Two metro-Atlanta non-profits have received a $1 million Veterans Affairs grant to help veterans with housing and employment assistance.

The grant is part of a more than $100 million national program to assist veterans and their families who face imminent eviction or are currently homeless.

“I’ve got friends who are still on active duty, and when they get out, they are going to have problems,” said Mark Mills of Dacula, a four-year Army veteran who spent a year in Afghanistan. “I was only in for four years, and I had problems.”

Atlanta-based Action Ministries will partner with HOPE Atlanta to assist some 400 local veterans and their families in 35 counties.

There are an estimated 2,000 homeless veterans in the 16-county Atlanta metro region, according to data from the U.S. Department of Housing and Urban Development. The Department of Veterans Affairs estimates veterans make up 23 percent of the nation’s homeless population.

News of the grant was announced Monday before at gathering of veterans and government and military at VFW Post 5255 in Lawrenceville.

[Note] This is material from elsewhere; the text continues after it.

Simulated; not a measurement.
{"material": "amorphous SiO₂/largely crystalline HfO₂ with an oxide layer of Sn, at 3.6×10¹⁴ cations/cm²", "family": "thinner and thicker dipole layers between amorphous silica and largely crystalline hafnia", "design": {"dopant": "Sn", "codopant": null, "share": 50, "cations": 4}, "added_cations_1e14_per_cm2": {"Sn": 3.63}, "method": "Learned potentials made this structure. NEP89 quenched the two films, and PET-MAD relaxed them, and then, with every mass set to 25 u, melted the middle of the stack at 5000 K, held it at 3200 K for 4.5 ps, cooled it to 1400 K in 9 ps and then to 100 K, and relaxed it. r²SCAN at 500 eV (PAW, Γ point, dipole correction) then relaxed it for up to 12 steps, towards 0.12 eV/Å. Atoms tagged 0 stayed where the potentials put them, and those tagged 2 moved as one body. The undoped stacks' and crystalline oxides' values were calculated beforehand in the DFT code, with the same PAW files. A threshold shift is the vacuum step of a blank, which is the same stack with a layer of HfO₂, less this stack's. The blank's layer has as many cations as this one. What HSE06 adds to the blank is taken from a blank with eight. No cell was tested for whether bonds still join the silica to the hafnia.", "check_against_measurements": "At this dose the method failed its check. With La, Al and Y, mean shifts from the blank were 0.165 V off, where predicting no shift gives 0.166, though the three came out in the measured order. From the stack with no layer, which wasn't the check's zero, they were 0.05 V off. The measured values were interpolated or scaled from other doses, and the other elements and quantities are unchecked at this one. No measured shift was compared for Sn.", "limits": "There is no silicon channel, gate metal or fixed charge, and the layer was put at the interface by hand. The potentials have no explicit long-range electrostatics. PET-MAD's energies favour large dipoles more than r²SCAN's do, so it probably exaggerates differences between layers. The slab's free faces can set its gap. The melt's height is fixed by an assumed volume for each oxide, which the added thickness mostly repeats.", "note": "This is one small glass. Its step scatters from glass to glass by 0.6 to 1.2 V, depending on the layer, so only the mean of many is a prediction. A state's shares are as the DFT code divides it among the atoms, and another division would give other shares.", "zero_of_the_shifts": "The blank only adds HfO₂ to HfO₂, which should shift nothing, yet its vacuum step lies 0.21 ± 0.05 V from that of the stack with no layer, for an unknown cause. So the zero of these shifts is unsure by about that much, and those from the blank were mostly more negative than the measured ones. This layer's mean shift is negative from the blank and positive from the stack with no layer, so the calculation doesn't show which way it moves a threshold.", "threshold_shift_of_all_cells_V": {"mean": -0.082, "standard_error": 0.066, "cells": 118, "mean_from_the_stack_with_no_layer": 0.111}, "r2SCAN": {"vacuum_step_hafnia_less_silica_eV": -0.936, "slab_gap_eV": 3.202, "highest_filled_state_shares": {"Si": 0.0, "O": 0.95, "Hf": 0.05, "Sn": 0.0}, "lowest_empty_state_shares": {"Si": 0.04, "O": 0.58, "Hf": 0.08, "Sn": 0.31}, "threshold_shift_V": -0.385, "largest_force_left_eV_per_angstrom": 0.102, "dopants": {"Sn": {"effective_coordination_number": 5.1, "oxygen_bond_angstrom": 2.013, "share_of_its_oxygens_on_Si": 0.5, "share_of_its_oxygens_on_Hf": 0.56}}, "Si_O_Si_bridges": 37, "oxygens_on_one_Si": 22, "O_O_bonds": 0}, "structure_from_the_learned_potentials": {"cell_angstrom": [10.5, 10.5, 28.0], "elements": "Si Si O O O O Si Si O Si Si Si O O Si O O O O O Si Si Si O Si Si O O Si Si O Si O O O O O Si Si O O O O O O O O O O O Si O Si O O O Si O O O Si O O O O O O O O Si Si O O O O O Hf Hf Hf O O O Hf O O O O O Hf O Hf O Hf O O O O Hf O O Hf O Hf Hf Hf O O Hf Hf O Hf O O O O O Hf O O O O O Hf Hf Hf O Hf O Hf O O O O O O Hf O O O O O Hf O Hf O Sn Sn Sn O O O O O Sn O O", "tags": "111011101000100000101010100111110001000011100110010010100101111001100101112111111212122221212121122212221112112222121112212121122211112222221121111111111111", "positions_angstrom": [[3.832, 0.257, 12.438], [8.165, 0.991, 9.237], [2.258, 5.87, 9.68], [2.651, 1.291, 7.277], [0.261, 4.459, 12.726], [0.129, 9.643, 12.026], [1.103, 7.397, 15.311], [8.625, 1.405, 6.168], [3.263, 3.921, 13.954], [2.862, 2.906, 7.208], [1.826, 6.92, 8.56], [10.411, 3.842, 6.118], [9.519, 6.405, 11.219], [6.499, 3.457, 7.441], [7.624, 4.631, 7.485], [4.256, 3.054, 6.286], [7.015, 5.874, 6.661], [8.949, 10.359, 5.745], [2.899, 3.823, 11.245], [7.37, 8.236, 5.619], [0.187, 0.378, 11.019], [3.783, 0.12, 7.315], [2.211, 4.279, 9.885], [3.461, 9.398, 6.283], [1.682, 0.708, 14.546], [7.291, 8.768, 8.826], [8.755, 1.414, 7.811], [5.935, 4.099, 10.889], [10.111, 4.883, 11.313], [7.386, 3.872, 10.258], [0.168, 1.797, 11.809], [8.151, 7.317, 11.558], [2.096, 7.242, 5.414], [6.136, 8.044, 7.935], [7.091, 1.838, 5.681], [4.766, 9.909, 13.513], [9.135, 4.276, 7.031], [0.604, 6.722, 5.902], [6.324, 7.329, 6.472], [3.176, 3.6, 8.666], [4.789, 1.583, 12.242], [7.918, 1.024, 17.544], [7.5, 2.305, 9.886], [7.843, 4.937, 9.049], [9.776, 2.42, 5.536], [7.562, 7.904, 10.161], [1.732, 8.335, 9.411], [1.421, 3.504, 6.701], [3.222, 7.095, 7.737], [8.655, 3.967, 11.397], [3.409, 7.758, 6.259], [8.639, 8.682, 7.866], [6.487, 6.075, 13.748], [4.869, 7.239, 5.75], [3.479, 9.711, 11.252], [10.0, 7.893, 5.637], [8.78, 8.806, 6.218], [1.488, 0.331, 10.037], [7.026, 10.352, 9.073], [5.778, 2.136, 15.078], [7.725, 2.535, 18.155], [6.599, 7.6, 17.019], [0.537, 4.219, 10.116], [5.224, 0.85, 7.09], [3.758, 9.966, 8.776], [7.062, 6.296, 12.247], [2.461, 0.736, 13.125], [0.204, 5.249, 5.281], [0.657, 6.54, 7.519], [2.593, 9.655, 9.865], [5.748, 2.313, 6.569], [9.339, 0.379, 10.117], [2.467, 10.066, 15.426], [5.614, 9.973, 15.94], [7.92, 2.457, 22.714], [6.238, 9.321, 18.956], [7.478, 5.767, 16.826], [4.838, 4.443, 18.603], [5.153, 7.578, 18.574], [0.995, 9.42, 19.075], [1.962, 2.154, 15.278], [2.67, 5.961, 22.707], [10.41, 7.597, 18.549], [10.362, 2.46, 22.656], [0.785, 5.831, 15.286], [7.922, 5.955, 22.709], [2.663, 9.46, 22.711], [10.316, 7.712, 20.7], [9.066, 7.708, 22.286], [9.175, 6.154, 17.872], [6.48, 9.456, 21.186], [1.076, 2.642, 19.101], [9.067, 0.706, 22.288], [0.866, 5.886, 19.091], [7.593, 4.203, 20.897], [10.431, 8.159, 14.578], [9.028, 9.197, 18.18], [3.814, 0.708, 22.287], [5.066, 0.707, 20.702], [7.595, 0.704, 20.9], [6.406, 0.48, 14.307], [5.066, 7.706, 20.7], [3.814, 7.709, 22.284], [3.816, 4.209, 22.288], [9.845, 0.523, 18.653], [3.866, 8.438, 17.201], [3.22, 0.825, 17.928], [1.23, 5.961, 21.18], [7.202, 9.574, 17.153], [3.628, 3.511, 17.15], [6.48, 5.955, 21.185], [7.594, 7.708, 20.898], [5.066, 4.207, 20.703], [10.317, 0.708, 20.701], [8.221, 3.853, 17.328], [10.363, 5.96, 22.654], [0.98, 4.032, 14.673], [5.426, 7.18, 14.283], [1.052, 7.936, 16.902], [2.344, 7.712, 20.892], [2.345, 0.711, 20.895], [0.624, 0.685, 17.205], [6.479, 2.454, 21.187], [9.278, 2.514, 12.934], [1.227, 9.461, 21.181], [9.718, 3.189, 14.672], [2.279, 9.722, 17.454], [10.358, 9.461, 22.656], [1.231, 2.46, 21.183], [2.669, 2.46, 22.712], [9.06, 2.458, 19.11], [7.964, 1.062, 13.116], [5.677, 4.813, 16.683], [2.612, 7.554, 14.748], [5.105, 9.456, 22.654], [9.067, 4.205, 22.284], [5.111, 2.456, 22.66], [5.112, 5.96, 22.66], [7.915, 9.457, 22.719], [2.345, 4.21, 20.897], [0.728, 3.802, 16.862], [10.19, 4.253, 18.508], [10.317, 4.206, 20.698], [4.265, 8.556, 15.1], [8.199, 8.503, 12.626], [2.014, 2.292, 17.368], [4.658, 3.708, 15.373], [9.461, 9.582, 13.683], [6.382, 5.863, 18.961], [7.988, 9.884, 15.143], [6.321, 2.77, 18.905], [0.088, 0.618, 14.346], [3.82, 6.062, 18.733], [4.54, 3.593, 12.235], [5.715, 4.576, 13.663], [7.64, 5.877, 14.873]]}, "structure_after_r2SCAN": {"cell_angstrom": [10.5, 10.5, 28.0], "elements": "Si Si O O O O Si Si O Si Si Si O O Si O O O O O Si Si Si O Si Si O O Si Si O Si O O O O O Si Si O O O O O O O O O O O Si O Si O O O Si O O O Si O O O O O O O O Si Si O O O O O Hf Hf Hf O O O Hf O O O O O Hf O Hf O Hf O O O O Hf O O Hf O Hf Hf Hf O O Hf Hf O Hf O O O O O Hf O O O O O Hf Hf Hf O Hf O Hf O O O O O O Hf O O O O O Hf O Hf O Sn Sn Sn O O O O O Sn O O", "tags": "111011101000100000101010100111110001000011100110010010100101111001100101112111111212122221212121122212221112112222121112212121122211112222221121111111111111", "positions_angstrom": [[4.041, 0.052, 12.302], [8.192, 0.971, 9.238], [2.247, 5.865, 9.68], [2.651, 1.291, 7.277], [0.274, 4.358, 12.706], [0.217, 9.498, 11.892], [1.382, 7.09, 15.127], [8.625, 1.405, 6.168], [3.489, 3.65, 13.874], [2.862, 2.906, 7.208], [1.826, 6.92, 8.56], [10.411, 3.842, 6.118], [9.625, 6.366, 11.14], [6.499, 3.457, 7.441], [7.624, 4.631, 7.485], [4.256, 3.054, 6.286], [7.015, 5.874, 6.661], [8.949, 10.359, 5.745], [2.941, 3.829, 11.24], [7.37, 8.236, 5.619], [0.244, 0.314, 10.996], [3.783, 0.12, 7.315], [2.236, 4.271, 9.882], [3.461, 9.398, 6.283], [2.006, 0.388, 14.491], [7.291, 8.768, 8.826], [8.755, 1.414, 7.811], [5.933, 4.06, 10.788], [10.167, 4.833, 11.292], [7.414, 3.854, 10.228], [0.235, 1.677, 11.88], [8.244, 7.244, 11.494], [2.096, 7.242, 5.414], [6.136, 8.044, 7.935], [7.091, 1.838, 5.681], [5.036, 9.712, 13.339], [9.135, 4.276, 7.031], [0.604, 6.722, 5.902], [6.324, 7.329, 6.472], [3.176, 3.6, 8.666], [4.873, 1.412, 11.941], [8.26, 0.692, 17.421], [7.535, 2.28, 9.894], [7.843, 4.937, 9.049], [9.776, 2.42, 5.536], [7.606, 7.901, 10.149], [1.702, 8.336, 9.376], [1.421, 3.504, 6.701], [3.222, 7.095, 7.737], [8.693, 3.95, 11.34], [3.409, 7.758, 6.259], [8.639, 8.682, 7.866], [6.708, 5.803, 13.626], [4.869, 7.239, 5.75], [3.572, 9.48, 11.184], [10.0, 7.893, 5.637], [8.78, 8.806, 6.218], [1.578, 0.322, 10.063], [7.026, 10.352, 9.073], [6.007, 1.818, 14.877], [8.089, 2.208, 18.013], [6.974, 7.269, 16.881], [0.578, 4.142, 10.097], [5.224, 0.85, 7.09], [3.758, 9.966, 8.776], [7.199, 6.143, 12.121], [2.691, 0.509, 13.04], [0.204, 5.249, 5.281], [0.657, 6.54, 7.519], [2.62, 9.596, 9.857], [5.748, 2.313, 6.569], [9.405, 0.376, 10.08], [2.903, 9.813, 15.344], [5.936, 9.646, 15.813], [8.287, 2.114, 22.559], [6.573, 8.978, 18.813], [7.821, 5.435, 16.663], [5.195, 4.096, 18.464], [5.516, 7.229, 18.419], [1.358, 9.058, 18.934], [2.269, 1.849, 15.188], [3.037, 5.618, 22.552], [10.754, 7.27, 18.381], [10.729, 2.117, 22.502], [1.186, 5.504, 15.216], [8.289, 5.612, 22.554], [3.03, 9.118, 22.556], [10.683, 7.369, 20.545], [9.434, 7.366, 22.131], [9.534, 5.829, 17.684], [6.847, 9.114, 21.031], [1.448, 2.357, 18.961], [9.434, 0.363, 22.134], [1.214, 5.566, 18.929], [7.96, 3.86, 20.742], [10.648, 7.681, 14.315], [9.362, 8.86, 18.058], [4.181, 0.365, 22.132], [5.433, 0.364, 20.547], [7.962, 0.361, 20.746], [6.713, 0.156, 14.188], [5.434, 7.363, 20.545], [4.181, 7.366, 22.129], [4.183, 3.866, 22.133], [10.177, 0.185, 18.519], [4.195, 8.086, 17.059], [3.562, 0.506, 17.851], [1.597, 5.618, 21.026], [7.54, 9.249, 17.023], [3.982, 3.174, 17.014], [6.847, 5.612, 21.03], [7.961, 7.365, 20.744], [5.433, 3.864, 20.548], [10.684, 0.365, 20.546], [8.565, 3.528, 17.188], [10.73, 5.618, 22.499], [1.245, 3.708, 14.578], [5.682, 6.901, 14.211], [1.318, 7.704, 16.689], [2.711, 7.369, 20.737], [2.712, 0.368, 20.74], [0.987, 0.357, 17.119], [6.846, 2.111, 21.032], [9.308, 2.489, 12.862], [1.594, 9.118, 21.026], [10.006, 2.813, 14.602], [2.645, 9.402, 17.353], [10.725, 9.118, 22.501], [1.598, 2.117, 21.028], [3.036, 2.118, 22.557], [9.421, 2.128, 18.968], [8.17, 0.91, 13.033], [6.016, 4.482, 16.528], [2.868, 7.34, 14.539], [5.472, 9.114, 22.499], [9.434, 3.862, 22.129], [5.478, 2.114, 22.505], [5.48, 5.618, 22.505], [8.282, 9.114, 22.564], [2.712, 3.867, 20.742], [1.06, 3.473, 16.727], [10.536, 3.944, 18.367], [10.684, 3.863, 20.543], [4.526, 8.31, 14.962], [8.299, 8.377, 12.621], [2.366, 1.966, 17.249], [4.954, 3.413, 15.229], [9.758, 9.274, 13.629], [6.747, 5.514, 18.787], [8.324, 9.624, 15.061], [6.688, 2.44, 18.765], [0.451, 0.121, 14.434], [4.189, 5.716, 18.596], [4.616, 3.398, 12.108], [5.929, 4.314, 13.524], [7.909, 5.538, 14.688]]}, "run_times": ["melt and quench of 2 cells with the learned potential PET-MAD, 64 runs (156 atoms): 2,024 to 5,084 s each on 4 vCPUs (AMD EPYC, Intel Xeon).", "r²SCAN relaxation, 128 runs (156 atoms): 91 to 918 s each on 16 vCPUs (AMD EPYC, Intel Xeon).", "HSE06 single point, 4 runs (156 atoms): 401 to 711 s each on 16 vCPUs (AMD EPYC, Intel Xeon)."]}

U.S. Sen. Johnny Isakson, R-Ga., who serves on the Senate Committtee on Veterans’ Affairs, said, fewer than 1 percent of Americans are now serving in the military. The remaining 99 percent owe all their freedom to veterans, he said.

“We must continue to honor them, not just when they serve and wear the uniform, but when they return home to America, many in need of services,” he said.

John R. Moeller, president and CEO of Action Ministries, said that through many parts of Georgia there are no coordinated efforts to provide housing and services to veterans.

“As troops are withdrawn from Iraq and then Afghanistan, we expect to see an increase in the number of veterans in need of housing support services, especially given high metro-Atlanta and rural unemployment and foreclosure rates,” he said.

Assistance agencies are often struck by how little veterans know about the benefits they qualify for, said Edward Powers, executive director of HOPE Atlanta. Most commonly, he said, veterans are more focused on day-to-day living.

“As a Vietnam veteran myself, I know what it’s like to leave the world of the military behind and face a world that can be strange and overwhelming,” Powers said.

Mills, the Afghanistan veteran, said he hopes the word gets out.

“It’s hard for us to ask for help because we ask our buddies for help,” he said. “We rely on each other,” he said.